Now let’s show how to implement a WeightHistory class based on the TimeSeries class. One way to do this is to create a WeightHistory class that inherits from the TimeSeries class but adds extra fields to represent a person’s name and height. We can do this with the setClass command by stating that the new class inherits from the TimeSeries class and specifying the extra slots in the WeightHistory class:

> setClass(
+   "WeightHistory",
+   representation(
+     height = "numeric",
+     name = "character"
+   ),
+   contains = "TimeSeries"
+ )

Now we can create a WeightHistory object, populating slots named in TimeSeries and the new slots for WeightHistory:

> john.doe <- new("WeightHistory",
+   data=c(170, 169, 171, 168, 170, 169),
+   start=as.POSIXct("02/14/2009 0:00:00", tz="GMT",
+     format="%m/%d/%Y %H:%M:%S"),
+   end=as.POSIXct("03/28/2009 0:00:00",tz="GMT",
+     format="%m/%d/%Y %H:%M:%S"),
+   height=72,
+   name="John Doe")
> john.doe
An object of class “WeightHistory”
Slot "height":
[1] 72

Slot "name":
[1] "John Doe"

Slot "data":
numeric(0)

Slot "start":
[1] "2009-02-14 GMT"

Slot "end":
[1] "2009-03-28 GMT"

R will validate that the new TimeSeries object contained within WeightHistory is valid. (You can test this yourself.)

Let’s consider an alternative way to construct a weight history.
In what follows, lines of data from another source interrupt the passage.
Compound	Space group	System	Functional	Remark	Result
hexagonal InFeO3	P63/mmc	at 12 GPa	r2SCAN+SOC	not the ground state	D(E) averaged from about 0.2 eV below to about 0.2 eV above EF 0.218 states/eV per atom; maximum site-projected spin moment 4.101 μ_B; maximum absolute local orbital moment 0.031 μ_B
WLaO4	Cmmm	-	GGA-PBEsol	doubtful: a missing or small moment may come from starting with too little spin, or none	D(E) averaged from about 0.2 eV below to about 0.2 eV above EF 0.384 states/eV per atom
Pt5Rh	Cmmm	+1.5% equibiaxial strain in (010)	rMGGAC	-	D(E) averaged from about 0.2 eV below to about 0.2 eV above EF 1.774 states/eV per atom
GaCuHf2	Amm2	-	r2SCAN+SOC	-	D(E) averaged from about 0.2 eV below to about 0.2 eV above EF 0.782 states/eV per atom; mean Fermi velocity ⟨vF⟩ 3.723 10⁵ m/s
In3AuBa	I4mm	-1% equibiaxial strain in (110)	GGA-PBEsol	-	D(E) averaged from about 0.2 eV below to about 0.2 eV above EF 0.399 states/eV per atom; elastic strain energy 1.426 meV/atom; half-trace of the in-plane stress tensor (compression negative) -0.896 GPa
Cu3Se2	R32	-	LAK	-	D(E) averaged from about 0.2 eV below to about 0.2 eV above EF 0.858 states/eV per atom
WInO4	Cmmm	+3% biaxial strain in the (001) plane, other dimensions held	TPSS	-	D(E) averaged from about 0.2 eV below to about 0.2 eV above EF 0.205 states/eV per atom; elastic strain energy 25.52 meV/atom; half-trace of the in-plane stress tensor (compression negative) 10.65 GPa
RhV	Pmma	-	LDA	-	D(E) averaged from about 0.2 eV below to about 0.2 eV above EF 1.344 states/eV per atom; mean Fermi velocity ⟨vF⟩ 2.892 10⁵ m/s
NbMo5	Cmmm	on the lattice of VMo5	HSE	doubtful: the k-mesh, or the interpolation on it, may be too coarse	D(E) averaged from about 0.2 eV below to about 0.2 eV above EF 0.432 states/eV per atom
TlCuTe2	I-42d	-	SCAN+rVV10	-	D(E) averaged from about 0.2 eV below to about 0.2 eV above EF 0.111 states/eV per atom
Al2InP3	Immm	in the unit cell of GaAl2P3	GGA-PBEsol	-	D(E) averaged from about 0.2 eV below to about 0.2 eV above EF 0.399 states/eV per atom
PtAg	P-6m2	-	WC	-	D(E) averaged from about 0.2 eV below to about 0.2 eV above EF 0.417 states/eV per atom; mean Fermi velocity ⟨vF⟩ 8.425 10⁵ m/s
Ti2SnSe6	R-3	-	LDA	-	D(E) averaged from about 0.2 eV below to about 0.2 eV above EF 0.393 states/eV per atom
Ni5Au	P4/mmm	-	r²SCAN	-	D(E) averaged from about 0.2 eV below to about 0.2 eV above EF 1.196 states/eV per atom; spin polarization around the Fermi energy -73.64 %; maximum site-projected spin moment 0.785 μ_B
Ir4YMg	F-43m	-	GGA-PBEsol	-	D(E) averaged from about 0.2 eV below to about 0.2 eV above EF 0.918 states/eV per atom; G_VRH 70.66 GPa; Hill-averaged Young's modulus 191.1 GPa; elastic constant C11 270.5 GPa; elastic constant C12 188.2 GPa; elastic constant C44 101.5 GPa
Ti6AuTe2	P-62m	-	SG4	doubtful: the average over energy may be far from the value at the Fermi level itself, and can even change the other way	D(E) averaged from about 0.2 eV below to about 0.2 eV above EF 0.840 states/eV per atom
In2S	Cmcm	-4.5% equibiaxial strain in (001)	GGA-PBEsol	-	D(E) averaged from about 0.2 eV below to about 0.2 eV above EF 0.246 states/eV per atom; elastic strain energy 47.96 meV/atom; half-trace of the in-plane stress tensor (compression negative) -8.120 GPa
Al3PdHf2	R-3m	-	SCAN	-	D(E) averaged from about 0.2 eV below to about 0.2 eV above EF 0.769 states/eV per atom
Cu2AuMg	I-4m2	-	HSE	-	D(E) averaged from about 0.2 eV below to about 0.2 eV above EF 0.240 states/eV per atom; mean Fermi velocity ⟨vF⟩ 13.48 10⁵ m/s
Ga3B2P3Sb2	R3m	-0.5% biaxial strain in the (0001) plane	GGA-PBEsol	-	D(E) averaged from about 0.2 eV below to about 0.2 eV above EF 0.124 states/eV per atom; elastic strain energy 0.462 meV/atom; half-trace of the in-plane stress tensor (compression negative) -0.828 GPa
LaCo3Pd2	Cmmm	-3% uniaxial strain along [010]	LDA	-	D(E) averaged from about 0.2 eV below to about 0.2 eV above EF 1.204 states/eV per atom; spin polarization around the Fermi energy -69.25 %; maximum site-projected spin moment 1.512 μ_B
Nb3FeRh2	P4/mmm	-	r²SCAN	-	D(E) averaged from about 0.2 eV below to about 0.2 eV above EF 0.786 states/eV per atom; spin polarization around the Fermi energy 15.27 %; maximum site-projected spin moment 2.026 μ_B
Zn3AuAl2	R-3m	in the unit cell of Mg2AuZn3	HSE	-	D(E) averaged from about 0.2 eV below to about 0.2 eV above EF 0.294 states/eV per atom
Nb2PtNi	P4/mmm	-	r2SCAN-L	-	D(E) averaged from about 0.2 eV below to about 0.2 eV above EF 0.787 states/eV per atom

Suppose that we had created a Person class containing a person’s name and height:

> setClass(
+   "Person",
+   representation(
+     height = "numeric",
+     name = "character"
+   )
+ )

Now we can create an alternative weight history that inherits from both a TimeSeries object and a Person object:

> setClass(
+   "AltWeightHistory",
+   contains = c("TimeSeries", "Person")
+ )

This alternative implementation works identically to the original implementation, but the new implementation is slightly cleaner. This implementation inherits methods from both the TimeSeries and the Person classes.

Suppose that we also had created a class to represent cats:

> setClass(
+   "Cat",
+   representation(
+     breed = "character",
+     name = "character"
+   )
+ )

Notice that both Person and Cat objects contain a name attribute. Suppose that we wanted to create a method for both classes that checked if the name was “Fluffy.” An efficient way to do this in R is to create a virtual class that is a superclass of both the Person and the Cat classes and then write an is.fluffy method for the superclass. (You can write methods for a virtual class but can’t create objects from that class because the representation of those objects is ambiguous.)

> setClassUnion(
+   "NamedThing",
+   c("Person", "Cat")
+ )

We could then create an is.fluffy method for the NamedThing class that would apply to both Person and Cat objects. (Note that if we were to define a method of is.fluffy for the Person class, this would override the method from the parent class.) An added benefit is that we could now check to see if an object was a NamedThing:

> jane.doe <- new("AltWeightHistory",
+   data=c(130, 129, 131, 128, 130, 129),
+   start=as.POSIXct("02/14/2009 0:00:00", tz="GMT",
+      format="%m/%d/%Y %H:%M:%S"),
+   end=as.POSIXct("03/28/2009 0:00:00", tz="GMT",
+      format="%m/%d/%Y %H:%M:%S"),
+   height=67,
+   name="Jane Doe")
> is(jane.doe,"NamedThing")
[1] TRUE
> is(john.doe,"TimeSeries")
[1] TRUE


[28] You may have noticed that I picked an example of a class that is already implemented in R. Time series objects are implemented by the ts class in the stats package. (I introduced ts objects in Time Series.) The implementation in the stats package is an example of an S3 class. We’ll talk more about what that means, and how to use S3 and S4 classes together, next.

[29] In object-oriented programming terms, this is called overloading a function.